St. Ann's Altar Society organized in 1907, considers all ladies of the parish to be members. The name has been changed to St. Michael's Altar Society, mainly to avoid confusion and problems of identification. The 1st president of the Society was Mrs. Anna Yakel. Over the years many ladies have held offices and many more have helped with the various functions of the society. The society now is affiliated with the Diocesan Council of Catholic Women whose aims are growth in the education of the Christian community, help for family life and family members, aid to community groups, and international charity programs. Besides caring for the altar the society serves funeral dinners, sponsors card parties, serves coffee and donuts after the Mass on the 4th Sunday of each month, helps with bingo games and the weekly Mass at the nursing home and sponsors the Childrens' Christmas Party. It is now the only active society of our parish. The present officers are Laverne Kufner, Pres., Patsy Gauthier, V. Pres., Marian Piepkorn, Secretary, and Pan Sleeter, Treasurer.
Other societies in the early history of St. Michael's were the Holy name Society, St. Michael's Dramatic Club and St, Michael Catholic Order of Foresters.

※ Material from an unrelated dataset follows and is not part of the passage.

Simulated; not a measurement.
{"material": "amorphous SiO₂/largely crystalline HfO₂ with an oxide layer of 75% Mo and 25% Gd", "family": "dipole layers between amorphous silica and largely crystalline hafnia", "design": {"dopant": "Mo", "codopant": "Gd", "share": 25}, "added_cations_1e14_per_cm2": {"Gd": 1.81, "Mo": 5.44}, "method": "Learned potentials made this structure. NEP89 quenched the two films, and PET-MAD relaxed them, and then, with every mass set to 25 u, melted the middle of the stack at 5000 K, held it at 3200 K for 4.5 ps, cooled it to 1400 K in 9 ps and then to 100 K, and relaxed it. r²SCAN in VASP at 420 eV (PAW, Γ point, dipole correction) then relaxed it for up to 12 steps, towards 0.12 eV/Å. Atoms tagged 0 stayed where the potentials put them, and those tagged 2 moved as one body. A threshold shift is the vacuum step of a blank, which is the same stack with a layer of HfO₂, less this stack's. The learned potential is poor for open 4f shells, so it melted Y in place of Gd, and only the DFT relaxation tells the two apart. There Gd is trivalent, with its 4f electrons held in the core, so their levels are left out of the gap. Our DFT code has no PAW file of Eu, Gd or Yb with 4f in the core, so VASP calculated these cells. The undoped ones are our DFT code's.", "check_against_measurements": "This method missed its check: for six elements, differences between mean shifts were 0.32 V off, where 0.25 was allowed and predicting no change gives 0.44. That supports a large change's direction, and not its size. The other quantities are unchecked. Measured with Gd alone, in other stacks: about −0.35 V from a cap of unknown dose, though +0.11 V without the gate's silicon overlayer (Caraveo-Frescas et al., Applied Physics Letters, 2012). No measured shift was compared for Mo.", "limits": "There is no silicon channel, gate metal or fixed charge, and the layer was put at the interface by hand. The potentials have no explicit long-range electrostatics. PET-MAD's energies favour large dipoles more than r²SCAN's do, so it probably exaggerates differences between layers. The slab's free faces can set its gap. The melt's height is fixed by an assumed volume for each oxide, which the added thickness mostly repeats.", "note": "This is one small glass. Its step scatters from glass to glass by 0.6 to 1.2 V, depending on the layer, so only the mean of many is a prediction. A state's shares are of its weight inside VASP's PAW spheres, and another division would give other shares.", "zero_of_the_shifts": "The blank only adds HfO₂ to HfO₂, which should shift nothing, yet its vacuum step lies 0.26 ± 0.05 V from that of the stack with no layer, for an unknown cause. So the zero of these shifts is unsure by about that much, and those from the blank were mostly more negative than the measured ones.", "threshold_shift_of_all_cells_V": {"mean": -0.372, "standard_error": 0.076, "cells": 127, "mean_from_the_stack_with_no_layer": -0.111}, "r2SCAN": {"vacuum_step_hafnia_less_silica_eV": -1.924, "slab_gap_eV": 2.793, "highest_filled_state_shares": {"O": 0.92, "Si": 0.0, "Hf": 0.06, "Mo": 0.01, "Gd": 0.01}, "lowest_empty_state_shares": {"O": 0.25, "Si": 0.0, "Hf": 0.02, "Mo": 0.73, "Gd": 0.01}, "threshold_shift_V": 0.463, "largest_force_left_eV_per_angstrom": 0.194, "dopants": {"Gd": {"effective_coordination_number": 5.89, "oxygen_bond_angstrom": 2.292, "share_of_its_oxygens_on_Si": 0.08, "share_of_its_oxygens_on_Hf": 0.54}, "Mo": {"effective_coordination_number": 4.06, "oxygen_bond_angstrom": 1.795, "share_of_its_oxygens_on_Si": 0.12, "share_of_its_oxygens_on_Hf": 0.42}}, "Si_O_Si_bridges": 46, "oxygens_on_one_Si": 4, "O_O_bonds": 0}, "structure_from_the_learned_potentials": {"cell_angstrom": [10.5, 10.5, 31.0], "elements": "O Si O O O O O O O O O O O Si Si Si O O Si Si O O O O Si Si O Si Si O Si O Si O O O O Si O Si Si O O O Si O O O O O Si O O O O O O O Si O Si O Si O O Si Si Si Si O O O Hf O O Hf Hf O O O O O O O O O O O O Hf O O O Hf O Hf O O O O O O Hf O Hf O O Hf Hf Hf O O Hf O O O Hf Hf O O O O Hf O Hf Hf O Hf O Hf O Hf O O Hf Hf O O O Hf O O O Hf O Mo O O O O Mo O O O O Mo O O O O O Mo O O O Gd O O O Mo Gd Mo O", "tags": "01100111000100001100110111110001100100111000001010010110000111100011001111121122222111212221111211212221112211212222112211212122112221122211121211111111111111111111111111111", "positions_angstrom": [[9.02, 7.674, 6.353], [8.354, 7.929, 12.391], [3.232, 7.564, 11.168], [6.569, 7.898, 8.963], [5.704, 0.952, 8.005], [3.457, 8.562, 13.633], [7.204, 6.78, 12.7], [2.544, 1.535, 10.27], [7.184, 9.766, 6.416], [5.627, 4.313, 5.787], [6.888, 3.154, 7.672], [1.901, 3.963, 11.209], [9.786, 10.264, 6.313], [10.114, 6.482, 6.691], [3.222, 9.884, 6.634], [6.782, 3.162, 6.044], [9.773, 7.577, 13.072], [1.92, 6.648, 13.321], [4.653, 4.762, 7.053], [9.652, 3.538, 6.328], [5.65, 6.101, 10.642], [1.769, 9.352, 9.987], [3.261, 10.345, 8.185], [5.831, 2.759, 10.044], [5.962, 5.824, 12.202], [2.003, 7.712, 10.103], [1.013, 9.904, 14.173], [0.337, 6.447, 13.568], [9.175, 4.836, 8.95], [6.327, 1.685, 5.553], [5.993, 0.391, 6.481], [6.978, 10.053, 10.458], [4.574, 9.597, 14.093], [0.166, 2.249, 6.186], [3.303, 5.57, 6.628], [0.027, 5.097, 12.722], [5.41, 5.811, 8.019], [2.508, 6.942, 7.046], [5.441, 9.859, 12.756], [5.746, 2.795, 11.67], [7.719, 8.83, 9.653], [2.224, 7.022, 8.638], [3.272, 8.268, 6.553], [9.987, 6.098, 8.283], [8.67, 9.215, 6.844], [1.891, 0.118, 6.012], [8.528, 7.961, 10.764], [4.352, 3.371, 7.89], [6.672, 1.535, 12.182], [10.084, 5.055, 5.881], [0.534, 0.724, 6.716], [9.943, 4.417, 10.299], [1.067, 7.062, 6.334], [4.006, 0.417, 14.769], [6.265, 4.21, 12.309], [8.748, 9.251, 8.465], [8.274, 3.358, 5.472], [9.363, 3.619, 7.911], [5.638, 2.512, 8.478], [4.159, 2.68, 12.016], [6.79, 10.403, 12.052], [4.591, 6.234, 12.986], [0.638, 5.025, 11.208], [4.597, 10.316, 5.913], [0.81, 0.624, 8.345], [6.348, 6.304, 9.219], [2.591, 2.523, 11.601], [3.312, 7.229, 12.755], [2.168, 0.381, 9.235], [7.698, 5.417, 9.214], [7.936, 9.476, 12.788], [0.953, 6.572, 10.731], [9.994, 0.222, 18.097], [8.872, 1.192, 19.744], [5.405, 9.125, 19.93], [1.97, 0.829, 25.095], [1.805, 10.082, 21.319], [0.495, 6.0, 20.95], [3.719, 7.228, 25.527], [3.719, 10.035, 25.468], [7.218, 10.037, 25.475], [7.221, 1.978, 25.526], [3.72, 4.786, 25.473], [7.204, 1.071, 21.655], [7.205, 3.992, 21.807], [1.246, 4.258, 17.08], [8.96, 4.832, 23.519], [10.425, 8.873, 17.351], [8.968, 7.553, 23.712], [8.969, 0.831, 25.098], [5.468, 10.08, 23.514], [5.486, 3.798, 19.872], [3.636, 6.239, 21.762], [5.343, 0.004, 21.371], [0.082, 8.91, 21.801], [1.97, 6.08, 25.1], [8.418, 7.936, 15.627], [8.523, 6.657, 20.565], [8.958, 10.081, 23.514], [1.911, 3.296, 19.966], [7.217, 4.788, 25.481], [5.468, 4.832, 23.518], [5.471, 0.83, 25.099], [3.787, 3.612, 21.777], [5.344, 5.015, 21.435], [3.432, 0.925, 21.094], [3.719, 1.976, 25.525], [0.22, 3.416, 24.0], [0.124, 2.33, 20.334], [2.1, 4.897, 21.35], [1.967, 4.828, 23.517], [9.049, 3.67, 20.059], [3.721, 8.666, 23.997], [1.97, 2.301, 23.708], [5.47, 7.553, 23.714], [1.967, 10.076, 23.512], [3.884, 7.678, 20.252], [9.192, 5.048, 21.447], [0.217, 10.035, 25.465], [0.22, 7.228, 25.525], [0.867, 0.862, 16.488], [0.108, 2.293, 18.211], [0.22, 8.665, 23.996], [9.142, 6.515, 17.864], [7.22, 3.421, 24.002], [8.956, 10.336, 21.409], [7.221, 7.229, 25.528], [3.72, 3.417, 23.999], [5.546, 1.331, 19.8], [7.212, 2.542, 20.157], [0.221, 1.976, 25.524], [8.968, 6.082, 25.103], [5.472, 2.303, 23.714], [0.308, 3.709, 21.937], [7.214, 8.012, 19.96], [5.47, 6.081, 25.104], [8.97, 2.305, 23.712], [0.218, 4.786, 25.471], [5.776, 6.601, 20.304], [3.872, 2.517, 19.774], [3.753, 8.995, 21.885], [1.969, 7.55, 23.71], [8.913, 9.213, 19.578], [7.219, 8.67, 24.0], [2.973, 1.37, 18.127], [9.75, 7.378, 16.486], [6.457, 2.422, 15.39], [9.995, 1.614, 14.253], [4.036, 8.142, 17.973], [0.134, 1.006, 21.85], [1.734, 2.461, 17.302], [8.996, 3.634, 16.015], [8.559, 0.78, 16.77], [5.393, 8.757, 15.327], [3.119, 5.764, 19.438], [7.885, 2.45, 16.475], [2.382, 2.424, 15.552], [2.07, 8.488, 20.03], [1.29, 6.722, 17.782], [5.409, 0.125, 17.338], [6.845, 8.176, 17.868], [2.576, 5.495, 17.639], [7.269, 8.964, 21.783], [7.204, 2.853, 18.071], [3.593, 5.979, 16.388], [0.072, 7.644, 19.604], [1.857, 1.804, 12.845], [3.499, 3.595, 17.79], [0.148, 6.353, 15.19], [1.079, 1.067, 14.443], [4.52, 1.871, 16.204], [5.396, 8.892, 17.156], [0.877, 0.322, 19.61]]}, "structure_after_r2SCAN": {"cell_angstrom": [10.5, 10.5, 31.0], "elements": "O Si O O O O O O O O O O O Si Si Si O O Si Si O O O O Si Si O Si Si O Si O Si O O O O Si O Si Si O O O Si O O O O O Si O O O O O O O Si O Si O Si O O Si Si Si Si O O O Hf O O Hf Hf O O O O O O O O O O O O Hf O O O Hf O Hf O O O O O O Hf O Hf O O Hf Hf Hf O O Hf O O O Hf Hf O O O O Hf O Hf Hf O Hf O Hf O Hf O O Hf Hf O O O Hf O O O Hf O Mo O O O O Mo O O O O Mo O O O O O Mo O O O Gd O O O Mo Gd Mo O", "tags": "01100111000100001100110111110001100100111000001010010110000111100011001111121122222111212221111211212221112211212222112211212122112221122211121211111111111111111111111111111", "positions_angstrom": [[9.02, 7.674, 6.353], [8.324, 7.999, 12.369], [3.252, 7.587, 11.142], [6.569, 7.898, 8.963], [5.704, 0.952, 8.005], [3.405, 8.678, 13.573], [7.221, 6.818, 12.714], [2.577, 1.592, 10.199], [7.184, 9.766, 6.416], [5.627, 4.313, 5.787], [6.888, 3.154, 7.672], [1.908, 4.045, 11.158], [9.786, 10.264, 6.313], [10.114, 6.482, 6.691], [3.222, 9.884, 6.634], [6.782, 3.162, 6.044], [9.794, 7.702, 12.949], [1.948, 6.696, 13.295], [4.653, 4.762, 7.053], [9.652, 3.538, 6.328], [5.653, 6.132, 10.647], [1.775, 9.376, 9.996], [3.261, 10.345, 8.185], [5.824, 2.783, 10.04], [5.971, 5.883, 12.208], [2.01, 7.735, 10.091], [0.8, 10.156, 14.186], [0.348, 6.597, 13.511], [9.175, 4.836, 8.95], [6.327, 1.685, 5.553], [5.993, 0.391, 6.481], [6.985, 10.126, 10.386], [4.468, 9.813, 13.902], [0.166, 2.249, 6.186], [3.303, 5.57, 6.628], [0.041, 5.192, 12.743], [5.41, 5.811, 8.019], [2.508, 6.942, 7.046], [5.33, 9.958, 12.55], [5.738, 2.856, 11.657], [7.698, 8.859, 9.628], [2.224, 7.022, 8.638], [3.272, 8.268, 6.553], [9.987, 6.098, 8.283], [8.67, 9.215, 6.844], [1.891, 0.118, 6.012], [8.481, 7.999, 10.75], [4.352, 3.371, 7.89], [6.656, 1.597, 12.18], [10.084, 5.055, 5.881], [0.534, 0.724, 6.716], [9.927, 4.455, 10.322], [1.067, 7.062, 6.334], [3.88, 0.678, 14.486], [6.246, 4.265, 12.306], [8.748, 9.251, 8.465], [8.274, 3.358, 5.472], [9.363, 3.619, 7.911], [5.638, 2.512, 8.478], [4.141, 2.746, 11.997], [6.752, 10.47, 11.965], [4.615, 6.327, 13.0], [0.626, 5.085, 11.211], [4.597, 10.316, 5.913], [0.81, 0.624, 8.345], [6.348, 6.304, 9.219], [2.589, 2.598, 11.508], [3.328, 7.3, 12.736], [2.168, 0.381, 9.235], [7.698, 5.417, 9.214], [7.847, 9.533, 12.754], [0.94, 6.627, 10.731], [9.94, 0.974, 17.788], [8.879, 2.066, 19.403], [5.428, 9.975, 19.564], [1.969, 1.772, 24.737], [1.821, 10.964, 20.97], [0.499, 6.802, 20.563], [3.718, 8.171, 25.169], [3.718, 10.978, 25.11], [7.217, 10.98, 25.117], [7.22, 2.922, 25.168], [3.719, 5.729, 25.115], [7.202, 1.966, 21.282], [7.205, 4.877, 21.455], [1.31, 5.032, 16.709], [8.959, 5.776, 23.161], [10.275, 9.586, 17.078], [8.968, 8.497, 23.354], [8.968, 1.775, 24.74], [5.467, 11.024, 23.156], [5.481, 4.64, 19.527], [3.622, 7.094, 21.427], [5.359, 0.872, 20.995], [0.089, 9.817, 21.474], [1.969, 7.023, 24.742], [8.394, 8.323, 15.368], [8.547, 7.571, 20.365], [8.958, 11.024, 23.156], [1.915, 4.118, 19.636], [7.217, 5.731, 25.123], [5.468, 5.775, 23.16], [5.47, 1.774, 24.741], [3.78, 4.483, 21.438], [5.332, 5.857, 21.086], [3.433, 1.783, 20.712], [3.718, 2.919, 25.167], [0.22, 4.36, 23.642], [0.116, 3.203, 19.951], [2.101, 5.736, 21.0], [1.966, 5.771, 23.159], [9.046, 4.526, 19.709], [3.721, 9.609, 23.639], [1.97, 3.245, 23.35], [5.469, 8.496, 23.356], [1.966, 11.02, 23.154], [3.904, 8.516, 19.96], [9.198, 5.895, 21.098], [0.216, 10.979, 25.107], [0.22, 8.171, 25.167], [0.838, 1.463, 16.262], [0.132, 3.066, 17.837], [0.219, 9.608, 23.638], [9.202, 7.167, 17.702], [7.219, 4.365, 23.644], [8.96, 11.252, 21.07], [7.22, 8.173, 25.17], [3.72, 4.36, 23.641], [5.552, 2.182, 19.424], [7.208, 3.415, 19.786], [0.22, 2.92, 25.166], [8.967, 7.025, 24.745], [5.471, 3.247, 23.356], [0.298, 4.574, 21.585], [7.226, 8.862, 19.713], [5.47, 7.024, 24.746], [8.969, 3.248, 23.354], [0.218, 5.729, 25.113], [5.792, 7.471, 20.048], [3.874, 3.356, 19.399], [3.8, 9.89, 21.544], [1.969, 8.494, 23.352], [8.859, 10.095, 19.289], [7.218, 9.614, 23.642], [2.984, 2.128, 17.779], [9.771, 7.966, 16.27], [6.357, 3.076, 15.075], [9.831, 1.892, 13.968], [4.056, 8.743, 17.774], [0.142, 1.908, 21.477], [1.754, 3.231, 16.931], [8.952, 4.285, 15.499], [8.502, 1.543, 16.496], [5.394, 9.158, 15.164], [3.159, 6.513, 19.136], [7.819, 3.186, 16.119], [2.292, 3.0, 15.196], [2.11, 9.332, 19.757], [1.343, 7.535, 17.47], [5.408, 0.741, 16.987], [6.926, 8.852, 17.629], [2.607, 6.282, 17.327], [7.24, 9.889, 21.47], [7.252, 3.74, 17.719], [3.63, 6.712, 16.057], [0.085, 8.538, 19.321], [1.782, 1.878, 12.696], [3.459, 4.342, 17.463], [0.146, 6.759, 15.124], [0.897, 1.346, 14.291], [4.426, 2.311, 15.74], [5.428, 9.492, 16.953], [0.828, 1.087, 19.278]]}, "run_times": ["melt and quench of 2 cells with the learned potential PET-MAD, 64 runs (173 atoms): 2,677 to 6,083 s each on 4 vCPUs (AMD EPYC, Intel Xeon).", "r²SCAN relaxation in VASP, 128 runs (173 atoms): 1,698 to 10,120 s each on 16 vCPUs (AMD EPYC, Intel Xeon).", "HSE06 single point in VASP, 4 runs (173 atoms): 1,449 to 2,208 s each on 16 vCPUs (AMD EPYC, Intel Xeon)."]}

The first parish choir goes way back to the days when priests first started coming to Suring to offer Mass in the Liberty Hall. The first organist was Mayme Stengel. The choir members were John Stengel, George Stengel. Margaret Calhoun, Jennie Ehlinger, Margaret Ehlinger and Lillian Stengel. A small reed organ was used from the early days until 1957 whenMr. and Mrs. Joseph Smith, Sr. donated a new Baldwin electric organ. Organists over the years have been Mayme Stengel, Mrs. A .J. Drengler, Mrs. A Bruckberger,Mrs. Peter Miller, Barbara Rupiper, Patrick Hohol and Robert Bauer.
Our parish has a population of approximately 420 people from the very young to the elderly, with, about 145 children in 60 families, and about 100 senior citizens. Our oldest living member is John Lanser, 92 years; and we still have one of our original members in the person of Matt Otradovec.
Our enrollment in CCD classes each year is approximately 103 stu- dents with about 5 preschoolers, 65 in the grades and 35 high schoolers. This years we had a class of 14 young people receiving the sacrement of Confirmation and three adult parishioners also. The Sacrament of Confirmation is administered every second year at St. Michael's. We have an average of 12-15 baptisms, 5 or 6 weddings, 7 or 6 funerals per year. Father is helped at Masses by a group of lectors, servers and communion distributors.